The Phillies stole just 59 bases last season, the fifth-worst mark in baseball and their lowest total in 44 years. They have succeeded on just 69 percent of their steal attempts over the last two seasons, and only one player over that time — Odubel Herrera in 2016 — has stolen more than 17 bases in a season. The Phillies are desperate for speed, and a player such as Quinn, perhaps the organization’s best base-stealer, seems to be what the Phillies are missing.

Quinn, who will turn 25 in May, batted .274 last season with a .344 on-base percentage and 10 steals in 45 triple-A games. He was likely headed for a promotion before suffering an elbow injury at the end of May. Staying on the field has proven to be Quinn’s steepest challenge.

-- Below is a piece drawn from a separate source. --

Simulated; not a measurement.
{"case": "Pt in place of Ni at the interface of NiGe(212) on Ge(001)", "method": "The results below are calculated by density functional theory, and not measured. Each follows the name of its functional. The learned potential PET-MAD relaxed 236 starting structures. From its lowest, r²SCAN in our DFT code (PAW, 500 eV, Gaussian smearing of 0.1 eV) relaxed 18 to 0.02 eV/Å on a shifted 3×3 k-mesh, and gave the listed sites' values on 6×5. The slab has a dipole correction. Its two ends are held, at the distance that PET-MAD's relaxation or else the clean cell gave, unless r²SCAN's stress across it was over 0.3 GPa and so reset that. HSE06, also in our DFT code, ran on the whole cell at r²SCAN's structures. Its value is its difference from r²SCAN on 2×2, added to r²SCAN's. Taking that on 2×2 with another shift instead moves the energies and shifts that are given by up to 0.02 eV. For 3 of HSE06's sites our DFT code warned that a state with a gap or unpaired electrons might lie lower, which wasn't pursued. Band edges are the bulk crystal's in the same functional, placed in the cell by the potential at its atoms. For the lower density, only each region's lowest site, and any undistorted rival of a distorted one, were relaxed again by r²SCAN in a wider cell, with spin where they had it and values on 2×4. The meshes leave a change of under about 0.03 eV between the densities unresolved. A site has spin only where a moment is given. Nothing has spin–orbit coupling.", "check_against_measurements": 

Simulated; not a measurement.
{"series": "Ions by the loss of Cl from MCl3(OCH2CF3), in the gas", "what_changes": "the central atom, M", "about": "These values are gathered from the members' own records, and the series may have further members that aren't given here. A pair of members is compared in the methods that have both. The methods disagree on it if two put it in opposite orders, each by more than any stated margin, and it's otherwise too close to tell if one is within that margin. Signs are counted likewise. A percentage is null where the mean size is within the margin. Agreement between methods doesn't show that they're right.", "quantities": [{"quantity": "the threshold at 0 K of dissociative attachment, with the electron on what is lost, in eV", "methods_and_checks": ["A threshold is the least energy that an electron has to bring for the parts at rest, with no barrier or resonance calculated, and a negative one means that the step gives out energy. Single points in PySCF, in a triple-zeta basis with diffuse functions (quadruple zeta for CCSD(T)), on ωB97X-D3(BJ) structures, with a shared spin–orbit shift and, unless the value is vertical, zero-point energy. A member may never have been made. Thresholds of attachment aren't checked against measurements."], "members": [{"member": "e⁻ + ZrCl3(OCH2CF3) → ZrCl2(OCH2CF3) + Cl⁻", "ωB97M-V": 1.36, "PBE0-D3(BJ)": 1.41, "r²SCAN-D4": 1.43, "B2GP-PLYP-D3(BJ)": 1.5}, {"member": "e⁻ + HfCl3(OCH2CF3) → HfCl2(OCH2CF3) + Cl⁻", "ωB97M-V": 1.7, "PBE0-D3(BJ)": 1.7, "r²SCAN-D4": 1.7, "B2GP-PLYP-D3(BJ)": 1.79}, {"member": "e⁻ + SiCl3(OCH2CF3) → SiCl2(OCH2CF3) + Cl⁻", "ωB97M-V": 1.27, "PBE0-D3(BJ)": 1.15, "r²SCAN-D4": 1.08, "B2GP-PLYP-D3(BJ)": 1.2}, {"member": "e⁻ + GeCl3(OCH2CF3) → GeCl2(OCH2CF3) + Cl⁻", "ωB97M-V": 0.21, "PBE0-D3(BJ)": 0.22, "r²SCAN-D4": 0.13, "B2GP-PLYP-D3(BJ)": 0.28}, {"member": "e⁻ + SnCl3(OCH2CF3) → SnCl2(OCH2CF3) + Cl⁻", "ωB97M-V": -0.04, "PBE0-D3(BJ)": -0.07, "r²SCAN-D4": -0.14, "B2GP-PLYP-D3(BJ)": -0.03}], "agreement": {"margin": 0.05, "all methods": {"on_each_member's_sign": {"agree": 4, "disagree": 0, "too_close_to_tell": 1}, "on_each_pair's_order": {"agree": 10, "disagree": 0}}, "PBE0-D3(BJ) against ωB97M-V": {"on_each_member's_sign": {"agree": 4, "disagree": 0, "too_close_to_tell": 1}, "on_each_pair's_order": {"agree": 10, "disagree": 0}, "mean_difference": -0.018, "mean_absolute_difference_as_percent_of_the_mean_size": 4.6, "mean_absolute_difference_in_changes_between_members_as_percent_of_their_mean_size": 8.2}, "r²SCAN-D4 against ωB97M-V": {"on_each_member's_sign": {"agree": 4, "disagree": 0, "too_close_to_tell": 1}, "on_each_pair's_order": {"agree": 10, "disagree": 0}, "mean_difference": -0.06, "mean_absolute_difference_as_percent_of_the_mean_size": 9.6, "mean_absolute_difference_in_changes_between_members_as_percent_of_their_mean_size": 13.4}, "B2GP-PLYP-D3(BJ) against ωB97M-V": {"on_each_member's_sign": {"agree": 4, "disagree": 0, "too_close_to_tell": 1}, "on_each_pair's_order": {"agree": 10, "disagree": 0}, "mean_difference": 0.048, "mean_absolute_difference_as_percent_of_the_mean_size": 8.3, "mean_absolute_difference_in_changes_between_members_as_percent_of_their_mean_size": 10.8}}}, {"quantity": "the threshold at 0 K of dissociative ionisation, in eV", "methods_and_checks": ["A threshold is the least energy that an electron has to bring for the parts at rest, with no barrier or resonance calculated, and a negative one means that the step gives out energy. Single points in PySCF, in a triple-zeta basis with diffuse functions (quadruple zeta for CCSD(T)), on ωB97X-D3(BJ) structures, with a shared spin–orbit shift and, unless the value is vertical, zero-point energy. A member may never have been made. The check that follows covers only the members that are marked as within it. On 16 measured thresholds of dissociative ionisation (of halomethanes, three hydrides and three carbonyls), ωB97M-V is off by a mean of 0.25 eV (2.1%), which passes the limit of 3% that was set beforehand, as do its trends."], "members": [{"member": "e⁻ + ZrCl3(OCH2CF3) → ZrCl2(OCH2CF3)⁺ (rearranged) + Cl + 2 e⁻", "note": "ZrCl2(OCH2CF3)⁺ has 1 new Zr–F contact at a bonding distance (2.17 Å). So this value isn't comparable with an intact ion's.", "ωB97M-V": 11.79, "PBE0-D3(BJ)": 11.8, "r²SCAN-D4": 11.75, "B2GP-PLYP-D3(BJ)": 11.84}, {"member": "e⁻ + HfCl3(OCH2CF3) → HfCl2(OCH2CF3)⁺ (rearranged) + Cl + 2 e⁻", "note": "HfCl2(OCH2CF3)⁺ has 1 new Hf–F contact at a bonding distance (2.12 Å). So this value isn't comparable with an intact ion's.", "ωB97M-V": 11.93, "PBE0-D3(BJ)": 11.94, "r²SCAN-D4": 11.9, "B2GP-PLYP-D3(BJ)": 11.97}, {"member": "e⁻ + SiCl3(OCH2CF3) → SiCl2(OCH2CF3)⁺ (rearranged) + Cl + 2 e⁻", "note": "SiCl2(OCH2CF3)⁺ has 1 stretched or broken C–F bond (3.01 Å) and 1 new Si–F contact at a bonding distance (1.59 Å). So this value isn't comparable with an intact ion's.", "ωB97M-V": 11.4, "PBE0-D3(BJ)": 11.45, "r²SCAN-D4": 11.36, "B2GP-PLYP-D3(BJ)": 11.37}, {"member": "e⁻ + GeCl3(OCH2CF3) → GeCl2(OCH2CF3)⁺ (rearranged) + Cl + 2 e⁻", "note": "GeCl2(OCH2CF3)⁺ has 1 new Ge–F contact at a bonding distance (1.98 Å). So this value isn't comparable with an intact ion's.", "ωB97M-V": 11.75, "PBE0-D3(BJ)": 11.77, "r²SCAN-D4": 11.72, "B2GP-PLYP-D3(BJ)": 11.75}, {"member": "e⁻ + SnCl3(OCH2CF3) → SnCl2(OCH2CF3)⁺ (rearranged) + Cl + 2 e⁻", "note": "SnCl2(OCH2CF3)⁺ has 1 new Sn–F contact at a bonding distance (2.20 Å). So this value isn't comparable with an intact ion's.", "ωB97M-V": 11.71, "PBE0-D3(BJ)": 11.69, "r²SCAN-D4": 11.67, "B2GP-PLYP-D3(BJ)": 11.69}], "agreement": {"margin": 0.05, "all methods": {"on_each_member's_sign": {"agree": 5, "disagree": 0}, "on_each_pair's_order": {"agree": 8, "disagree": 0, "too_close_to_tell": 2}}, "PBE0-D3(BJ) against ωB97M-V": {"on_each_member's_sign": {"agree": 5, "disagree": 0}, "on_each_pair's_order": {"agree": 8, "disagree": 0, "too_close_to_tell": 2}, "mean_difference": 0.014, "mean_absolute_difference_as_percent_of_the_mean_size": 0.2, "mean_absolute_difference_in_changes_between_members_as_percent_of_their_mean_size": 13.2}, "r²SCAN-D4 against ωB97M-V": {"on_each_member's_sign": {"agree": 5, "disagree": 0}, "on_each_pair's_order": {"agree": 8, "disagree": 0, "too_close_to_tell": 2}, "mean_difference": -0.036, "mean_absolute_difference_as_percent_of_the_mean_size": 0.3, "mean_absolute_difference_in_changes_between_members_as_percent_of_their_mean_size": 2.6}, "B2GP-PLYP-D3(BJ) against ωB97M-V": {"on_each_member's_sign": {"agree": 5, "disagree": 0}, "on_each_pair's_order": {"agree": 8, "disagree": 0, "too_close_to_tell": 2}, "mean_difference": 0.008, "mean_absolute_difference_as_percent_of_the_mean_size": 0.2, "mean_absolute_difference_in_changes_between_members_as_percent_of_their_mean_size": 19.3}}}, {"quantity": "the threshold at 0 K of dissociative attachment, with the electron on what remains, in eV", "methods_and_checks": ["A threshold is the least energy that an electron has to bring for the parts at rest, with no barrier or resonance calculated, and a negative one means that the step gives out energy. Single points in PySCF, in a triple-zeta basis with diffuse functions (quadruple zeta for CCSD(T)), on ωB97X-D3(BJ) structures, with a shared spin–orbit shift and, unless the value is vertical, zero-point energy. A member may never have been made. Thresholds of attachment aren't checked against measurements."], "members": [{"member": "e⁻ + ZrCl3(OCH2CF3) → ZrCl2(OCH2CF3)⁻ + Cl", "ωB97M-V": 3.73, "PBE0-D3(BJ)": 3.89, "r²SCAN-D4": 4.03, "B2GP-PLYP-D3(BJ)": 3.85}, {"member": "e⁻ + HfCl3(OCH2CF3) → HfCl2(OCH2CF3)⁻ + Cl", "ωB97M-V": 4.07, "PBE0-D3(BJ)": 4.14, "r²SCAN-D4": 4.28, "B2GP-PLYP-D3(BJ)": 4.1}, {"member": "e⁻ + SiCl3(OCH2CF3) → SiCl2(OCH2CF3)⁻ + Cl", "ωB97M-V": 1.77, "PBE0-D3(BJ)": 1.83, "r²SCAN-D4": 1.92, "B2GP-PLYP-D3(BJ)": 1.82}, {"member": "e⁻ + GeCl3(OCH2CF3) → GeCl2(OCH2CF3)⁻ + Cl", "ωB97M-V": -0.16, "PBE0-D3(BJ)": -0.07, "r²SCAN-D4": -0.06, "B2GP-PLYP-D3(BJ)": -0.09}, {"member": "e⁻ + SnCl3(OCH2CF3) → SnCl2(OCH2CF3)⁻ + Cl", "ωB97M-V": -0.64, "PBE0-D3(BJ)": -0.61, "r²SCAN-D4": -0.58, "B2GP-PLYP-D3(BJ)": -0.73}], "agreement": {"margin": 0.05, "all methods": {"on_each_member's_sign": {"agree": 5, "disagree": 0}, "on_each_pair's_order": {"agree": 10, "disagree": 0}}, "PBE0-D3(BJ) against ωB97M-V": {"on_each_member's_sign": {"agree": 5, "disagree": 0}, "on_each_pair's_order": {"agree": 10, "disagree": 0}, "mean_difference": 0.082, "mean_absolute_difference_as_percent_of_the_mean_size": 4.0, "mean_absolute_difference_in_changes_between_members_as_percent_of_their_mean_size": 2.2}, "r²SCAN-D4 against ωB97M-V": {"on_each_member's_sign": {"agree": 5, "disagree": 0}, "on_each_pair's_order": {"agree": 10, "disagree": 0}, "mean_difference": 0.164, "mean_absolute_difference_as_percent_of_the_mean_size": 7.9, "mean_absolute_difference_in_changes_between_members_as_percent_of_their_mean_size": 4.4}, "B2GP-PLYP-D3(BJ) against ωB97M-V": {"on_each_member's_sign": {"agree": 5, "disagree": 0}, "on_each_pair's_order": {"agree": 10, "disagree": 0}, "mean_difference": 0.036, "mean_absolute_difference_as_percent_of_the_mean_size": 3.5, "mean_absolute_difference_in_changes_between_members_as_percent_of_their_mean_size": 3.5}}}]}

He has played just 180 games over the last three years. He has been dogged by a variety of injuries and has yet to play a full professional season. A bench role could be an ideal way to manage Quinn’s health and also utilize his potential game-changing speed. Quinn is an aggressive base runner and has averaged a steal in almost 40 percent of his minor-league games over the last two seasons. He reaches base at a high rate, and his 5-foot-10 frame has more power than expected.

Quinn has played all three outfield positions and has a strong arm. He broke into the minors as a shortstop and could play there in a pinch, fitting the versatility description that Kapler wants. There is certainly a place for Quinn. But first, he will have to prove he’s healthy.

“Everybody agrees that if this guy can stay on the field — and we can help him and support him staying on the field by being creative about the reps and perhaps dialing the reps back; I know he works his butt off —  then we can capture some of that upside,” Kapler said. “There’s no question that he’s a very athletic individual that, if he’s healthy, can be a strong contributor.”